Campfire Songs and Storytelling With The Beach Bards 

Campfire storytelling is a tradition that’s been around just about as long as humans have walked the Earth. And nobody does it better than the Beach Bards Norm Wheeler and Fuzz Foster. This summer marks the 27th year for Beach Bards unique blend of by-heart storytelling, poetry and music.

Here’s a rundown of what you can expect, along with information on how to catch the next campfire performance happening every Friday night (until August 9th) along the shores of The Leelanau School outside Glen Arbor.

 

The firepit where the Beach Bards perform every Friday night until August. [leelanau.org]

You never known who might show up—or get up from the audience—to play music or tell a story, says Beach Bards Norm Wheeler. But one thing is for sure: every Friday night from mid-June until early August at The Leelanau School beach one mile north of Glen Arbor, a Beach Bards performance always starts at 8 p.m. with an interactive children’s hour led by campfire pro James “Fuzz” Foster.

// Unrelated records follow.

When the (110) surface of RhCuGa2 (space group P21) is calculated with r2SCAN+rVV10, the specific surface energy is 1.72 J/m².

We ran r2SCAN on Zn3P2S8(212) (space group #118) (remark: perhaps lowered by a distortion) and found that its specific surface energy is 0.41 J/m².

We ran r2SCAN on Rh3YO6(11-2) (space group #12) and found that its specific surface energy is 1.67 J/m².

We ran r2SCAN on Ir3Al3Bi4La2O18(01-13) (space group #147) (remark: may be polar) and found that its specific surface energy is 1.37 J/m².

We ran r2SCAN+rVV10 on RhPr3Te4(11-2) (space group #9) and found that its specific surface energy is 0.84 J/m².

When Pd9TaSc2(100) (space group #123) is calculated with r2SCAN, the specific surface energy is 2.03 J/m².

When AlIn7P8(110) (space group #216) (a different cut) is calculated with r2SCAN+rVV10, the specific surface energy is 1.04 J/m².

When 2H-SiC(11-20) is calculated with r2SCAN+rVV10, the specific surface energy is 3.09 J/m². In the lab, SiC (hexagonal, P63mc) shows a mean surface energy of 3 J/m².

We ran r2SCAN on PtBeBr6(100) (space group #1) and found that its specific surface energy is 0.03 J/m².

We ran r2SCAN on Ga2SeS(111) (space group #15) and found that its specific surface energy is 0.19 J/m².

We ran r2SCAN+U on the (10-14) surface of Ca2Fe10O17 (space group P321) (remark: may be polar) and found that its specific surface energy is 1.22 J/m².

When the (101) surface of Ca4In7RhO16 (space group Pm) is calculated with r2SCAN (remark: may be polar), the specific surface energy is 1.43 J/m².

“Fuzz likes to keep the kids engaged with a lot of movement, sing-alongs and games like Simon says,” says Wheeler. “Some stories are original but there are also some familiar favorites by Dr. Seuss and Shel Silverstein.”

An Oral Tradition

 

[source: glenarborsun.com]

After an hour devoted to the kids, the adult portion of the evening always begins with a long blow from Wheeler’s conch shell. A brief moment of silence follows for listeners sitting on stumps and boulders around the fire—a setting reminiscent of Stonehenge. The pause allows the lapping waters of Lake Michigan 50 yards away to enter the circle.

After a traditional opening monologue borrowing words from Old English and Chaucerian Middle English, Wheeler then leads the performance of by-heart storytelling and poetry. Wheeler says the audience has grown over the last quarter century and now, typically, numbers anywhere from 40 to 50.

“But it’s still the same open forum,” says Wheeler, who has seen children and adults return year after year, slowly gaining the courage to approach the fire and share a few words, until one day they appear as college students, all grown up and able to recite poems by heart that they heard around the fire for years.

Anyone is welcome around the Friday evening firepit and the cost is only “one dollar per being,” says Wheeler.